**Aim of the exercise:** Copy, exactly and without additions, every line in the records below from the one holding "Q: What does PBE+D3(BJ)" through the one holding "Q: What does r2SCAN", both ends included.

[[ Extracted records, beginning ]]

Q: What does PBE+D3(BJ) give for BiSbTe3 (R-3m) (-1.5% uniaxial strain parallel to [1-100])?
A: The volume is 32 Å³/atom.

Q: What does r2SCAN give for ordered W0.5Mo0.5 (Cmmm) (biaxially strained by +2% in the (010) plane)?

[[ Extracted records, end ]]
[[ Extracted records, beginning ]]

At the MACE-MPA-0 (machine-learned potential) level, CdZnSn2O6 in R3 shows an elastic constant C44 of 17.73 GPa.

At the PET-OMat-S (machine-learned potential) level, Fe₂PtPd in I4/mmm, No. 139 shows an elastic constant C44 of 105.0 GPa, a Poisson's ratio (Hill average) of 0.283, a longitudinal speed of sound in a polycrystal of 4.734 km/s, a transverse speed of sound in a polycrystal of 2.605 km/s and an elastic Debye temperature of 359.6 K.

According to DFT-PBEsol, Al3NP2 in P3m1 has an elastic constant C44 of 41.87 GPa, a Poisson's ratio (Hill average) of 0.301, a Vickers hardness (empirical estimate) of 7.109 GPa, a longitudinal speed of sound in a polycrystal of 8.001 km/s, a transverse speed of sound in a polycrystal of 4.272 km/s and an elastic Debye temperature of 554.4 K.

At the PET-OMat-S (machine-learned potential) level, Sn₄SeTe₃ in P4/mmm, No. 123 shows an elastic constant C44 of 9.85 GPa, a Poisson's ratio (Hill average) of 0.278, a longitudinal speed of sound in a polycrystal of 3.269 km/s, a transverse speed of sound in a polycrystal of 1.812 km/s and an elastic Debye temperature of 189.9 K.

[[ Extracted records, end ]]
[[ Extracted records, beginning ]]

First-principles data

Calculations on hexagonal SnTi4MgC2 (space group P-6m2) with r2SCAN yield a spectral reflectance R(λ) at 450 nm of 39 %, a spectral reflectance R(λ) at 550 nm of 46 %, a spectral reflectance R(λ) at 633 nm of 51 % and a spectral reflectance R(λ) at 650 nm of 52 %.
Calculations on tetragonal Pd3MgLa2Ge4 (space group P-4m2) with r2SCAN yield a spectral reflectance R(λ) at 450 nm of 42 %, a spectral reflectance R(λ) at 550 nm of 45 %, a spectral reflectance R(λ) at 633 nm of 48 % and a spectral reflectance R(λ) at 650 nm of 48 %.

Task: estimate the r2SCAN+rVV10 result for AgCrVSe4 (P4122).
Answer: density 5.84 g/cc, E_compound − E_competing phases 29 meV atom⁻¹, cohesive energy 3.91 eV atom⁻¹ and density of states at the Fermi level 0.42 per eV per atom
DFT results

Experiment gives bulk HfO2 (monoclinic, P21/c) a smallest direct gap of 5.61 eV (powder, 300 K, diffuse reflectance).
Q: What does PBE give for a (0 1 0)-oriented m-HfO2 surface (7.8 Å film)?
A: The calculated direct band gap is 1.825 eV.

[[ Extracted records, end ]]

**Problem solution:**
Q: What does PBE+D3(BJ) give for BiSbTe3 (R-3m) (-1.5% uniaxial strain parallel to [1-100])?
A: The volume is 32 Å³/atom.

Q: What does r2SCAN give for ordered W0.5Mo0.5 (Cmmm) (biaxially strained by +2% in the (010) plane)?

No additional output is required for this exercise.